▶ What needs to be done: Quote the listing below in its entirety.

▶ Data block:
________________________

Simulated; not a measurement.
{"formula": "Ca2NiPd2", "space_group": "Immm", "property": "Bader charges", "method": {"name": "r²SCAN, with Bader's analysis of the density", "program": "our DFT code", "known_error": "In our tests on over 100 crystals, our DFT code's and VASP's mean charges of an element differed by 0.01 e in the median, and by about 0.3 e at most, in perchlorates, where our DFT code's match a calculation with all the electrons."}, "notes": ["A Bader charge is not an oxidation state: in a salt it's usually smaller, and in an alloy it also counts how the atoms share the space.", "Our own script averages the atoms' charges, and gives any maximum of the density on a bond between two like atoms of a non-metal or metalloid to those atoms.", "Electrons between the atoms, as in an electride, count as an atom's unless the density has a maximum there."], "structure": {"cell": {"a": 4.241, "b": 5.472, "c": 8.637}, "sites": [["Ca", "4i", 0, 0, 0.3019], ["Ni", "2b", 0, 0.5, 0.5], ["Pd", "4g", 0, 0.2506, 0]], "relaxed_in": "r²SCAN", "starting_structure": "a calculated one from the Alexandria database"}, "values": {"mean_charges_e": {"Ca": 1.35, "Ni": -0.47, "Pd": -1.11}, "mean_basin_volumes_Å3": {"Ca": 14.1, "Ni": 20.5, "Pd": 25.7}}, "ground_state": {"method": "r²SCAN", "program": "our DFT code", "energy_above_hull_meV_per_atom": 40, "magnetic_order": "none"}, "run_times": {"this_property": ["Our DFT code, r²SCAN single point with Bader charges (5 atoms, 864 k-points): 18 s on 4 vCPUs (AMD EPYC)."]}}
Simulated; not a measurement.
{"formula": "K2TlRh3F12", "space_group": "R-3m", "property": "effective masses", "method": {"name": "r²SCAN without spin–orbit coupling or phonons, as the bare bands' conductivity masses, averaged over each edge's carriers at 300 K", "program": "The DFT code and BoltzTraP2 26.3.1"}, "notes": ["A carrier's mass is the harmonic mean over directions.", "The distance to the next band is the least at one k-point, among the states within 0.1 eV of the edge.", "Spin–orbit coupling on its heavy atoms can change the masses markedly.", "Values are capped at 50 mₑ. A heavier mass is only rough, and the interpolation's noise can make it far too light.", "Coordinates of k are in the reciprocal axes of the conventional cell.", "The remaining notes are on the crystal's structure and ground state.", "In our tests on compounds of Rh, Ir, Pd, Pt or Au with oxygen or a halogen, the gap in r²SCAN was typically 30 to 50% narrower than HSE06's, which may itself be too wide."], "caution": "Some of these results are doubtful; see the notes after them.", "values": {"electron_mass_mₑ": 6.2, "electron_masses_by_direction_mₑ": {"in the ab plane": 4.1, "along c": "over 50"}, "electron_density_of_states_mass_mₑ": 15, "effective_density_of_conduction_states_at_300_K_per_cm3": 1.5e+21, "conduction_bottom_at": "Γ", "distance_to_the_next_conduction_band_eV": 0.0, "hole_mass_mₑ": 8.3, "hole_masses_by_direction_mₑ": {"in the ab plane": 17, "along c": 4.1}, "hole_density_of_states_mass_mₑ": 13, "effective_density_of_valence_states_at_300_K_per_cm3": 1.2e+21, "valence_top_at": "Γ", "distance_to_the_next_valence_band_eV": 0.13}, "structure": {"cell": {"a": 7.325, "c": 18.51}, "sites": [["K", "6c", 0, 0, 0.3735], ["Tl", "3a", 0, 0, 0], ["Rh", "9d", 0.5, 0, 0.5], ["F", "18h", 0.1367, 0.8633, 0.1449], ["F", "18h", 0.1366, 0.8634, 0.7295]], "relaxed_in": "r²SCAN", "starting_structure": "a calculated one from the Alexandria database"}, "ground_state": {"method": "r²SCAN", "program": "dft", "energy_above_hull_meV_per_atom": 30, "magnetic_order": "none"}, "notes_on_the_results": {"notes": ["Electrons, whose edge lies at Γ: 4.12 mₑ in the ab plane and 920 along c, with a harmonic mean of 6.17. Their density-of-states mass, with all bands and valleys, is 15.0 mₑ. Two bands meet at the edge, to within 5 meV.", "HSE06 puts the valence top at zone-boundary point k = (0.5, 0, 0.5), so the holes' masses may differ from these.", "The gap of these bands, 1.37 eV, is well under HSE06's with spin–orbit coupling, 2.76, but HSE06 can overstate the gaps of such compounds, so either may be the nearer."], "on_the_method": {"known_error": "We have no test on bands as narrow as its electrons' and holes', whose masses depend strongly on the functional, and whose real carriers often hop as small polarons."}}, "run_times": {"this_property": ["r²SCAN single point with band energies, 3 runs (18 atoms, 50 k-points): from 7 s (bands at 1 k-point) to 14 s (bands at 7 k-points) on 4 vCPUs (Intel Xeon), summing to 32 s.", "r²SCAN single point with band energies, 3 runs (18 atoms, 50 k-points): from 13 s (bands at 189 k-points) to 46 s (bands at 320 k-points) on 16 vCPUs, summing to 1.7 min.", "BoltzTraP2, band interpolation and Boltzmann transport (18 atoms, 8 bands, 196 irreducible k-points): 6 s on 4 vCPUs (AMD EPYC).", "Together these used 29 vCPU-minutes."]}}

________________________

▶ Your solution:
Simulated; not a measurement.
{"formula": "Ca2NiPd2", "space_group": "Immm", "property": "Bader charges", "method": {"name": "r²SCAN, with Bader's analysis of the density", "program": "our DFT code", "known_error": "In our tests on over 100 crystals, our DFT code's and VASP's mean charges of an element differed by 0.01 e in the median, and by about 0.3 e at most, in perchlorates, where our DFT code's match a calculation with all the electrons."}, "notes": ["A Bader charge is not an oxidation state: in a salt it's usually smaller, and in an alloy it also counts how the atoms share the space.", "Our own script averages the atoms' charges, and gives any maximum of the density on a bond between two like atoms of a non-metal or metalloid to those atoms.", "Electrons between the atoms, as in an electride, count as an atom's unless the density has a maximum there."], "structure": {"cell": {"a": 4.241, "b": 5.472, "c": 8.637}, "sites": [["Ca", "4i", 0, 0, 0.3019], ["Ni", "2b", 0, 0.5, 0.5], ["Pd", "4g", 0, 0.2506, 0]], "relaxed_in": "r²SCAN", "starting_structure": "a calculated one from the Alexandria database"}, "values": {"mean_charges_e": {"Ca": 1.35, "Ni": -0.47, "Pd": -1.11}, "mean_basin_volumes_Å3": {"Ca": 14.1, "Ni": 20.5, "Pd": 25.7}}, "ground_state": {"method": "r²SCAN", "program": "our DFT code", "energy_above_hull_meV_per_atom": 40, "magnetic_order": "none"}, "run_times": {"this_property": ["Our DFT code, r²SCAN single point with Bader charges (5 atoms, 864 k-points): 18 s on 4 vCPUs (AMD EPYC)."]}}
Simulated; not a measurement.
{"formula": "K2TlRh3F12", "space_group": "R-3m", "property": "effective masses", "method": {"name": "r²SCAN without spin–orbit coupling or phonons, as the bare bands' conductivity masses, averaged over each edge's carriers at 300 K", "program": "The DFT code and BoltzTraP2 26.3.1"}, "notes": ["A carrier's mass is the harmonic mean over directions.", "The distance to the next band is the least at one k-point, among the states within 0.1 eV of the edge.", "Spin–orbit coupling on its heavy atoms can change the masses markedly.", "Values are capped at 50 mₑ. A heavier mass is only rough, and the interpolation's noise can make it far too light.", "Coordinates of k are in the reciprocal axes of the conventional cell.", "The remaining notes are on the crystal's structure and ground state.", "In our tests on compounds of Rh, Ir, Pd, Pt or Au with oxygen or a halogen, the gap in r²SCAN was typically 30 to 50% narrower than HSE06's, which may itself be too wide."], "caution": "Some of these results are doubtful; see the notes after them.", "values": {"electron_mass_mₑ": 6.2, "electron_masses_by_direction_mₑ": {"in the ab plane": 4.1, "along c": "over 50"}, "electron_density_of_states_mass_mₑ": 15, "effective_density_of_conduction_states_at_300_K_per_cm3": 1.5e+21, "conduction_bottom_at": "Γ", "distance_to_the_next_conduction_band_eV": 0.0, "hole_mass_mₑ": 8.3, "hole_masses_by_direction_mₑ": {"in the ab plane": 17, "along c": 4.1}, "hole_density_of_states_mass_mₑ": 13, "effective_density_of_valence_states_at_300_K_per_cm3": 1.2e+21, "valence_top_at": "Γ", "distance_to_the_next_valence_band_eV": 0.13}, "structure": {"cell": {"a": 7.325, "c": 18.51}, "sites": [["K", "6c", 0, 0, 0.3735], ["Tl", "3a", 0, 0, 0], ["Rh", "9d", 0.5, 0, 0.5], ["F", "18h", 0.1367, 0.8633, 0.1449], ["F", "18h", 0.1366, 0.8634, 0.7295]], "relaxed_in": "r²SCAN", "starting_structure": "a calculated one from the Alexandria database"}, "ground_state": {"method": "r²SCAN", "program": "dft", "energy_above_hull_meV_per_atom": 30, "magnetic_order": "none"}, "notes_on_the_results": {"notes": ["Electrons, whose edge lies at Γ: 4.12 mₑ in the ab plane and 920 along c, with a harmonic mean of 6.17. Their density-of-states mass, with all bands and valleys, is 15.0 mₑ. Two bands meet at the edge, to within 5 meV.", "HSE06 puts the valence top at zone-boundary point k = (0.5, 0, 0.5), so the holes' masses may differ from these.", "The gap of these bands, 1.37 eV, is well under HSE06's with spin–orbit coupling, 2.76, but HSE06 can overstate the gaps of such compounds, so either may be the nearer."], "on_the_method": {"known_error": "We have no test on bands as narrow as its electrons' and holes', whose masses depend strongly on the functional, and whose real carriers often hop as small polarons."}}, "run_times": {"this_property": ["r²SCAN single point with band energies, 3 runs (18 atoms, 50 k-points): from 7 s (bands at 1 k-point) to 14 s (bands at 7 k-points) on 4 vCPUs (Intel Xeon), summing to 32 s.", "r²SCAN single point with band energies, 3 runs (18 atoms, 50 k-points): from 13 s (bands at 189 k-points) to 46 s (bands at 320 k-points) on 16 vCPUs, summing to 1.7 min.", "BoltzTraP2, band interpolation and Boltzmann transport (18 atoms, 8 bands, 196 irreducible k-points): 6 s on 4 vCPUs (AMD EPYC).", "Together these used 29 vCPU-minutes."]}}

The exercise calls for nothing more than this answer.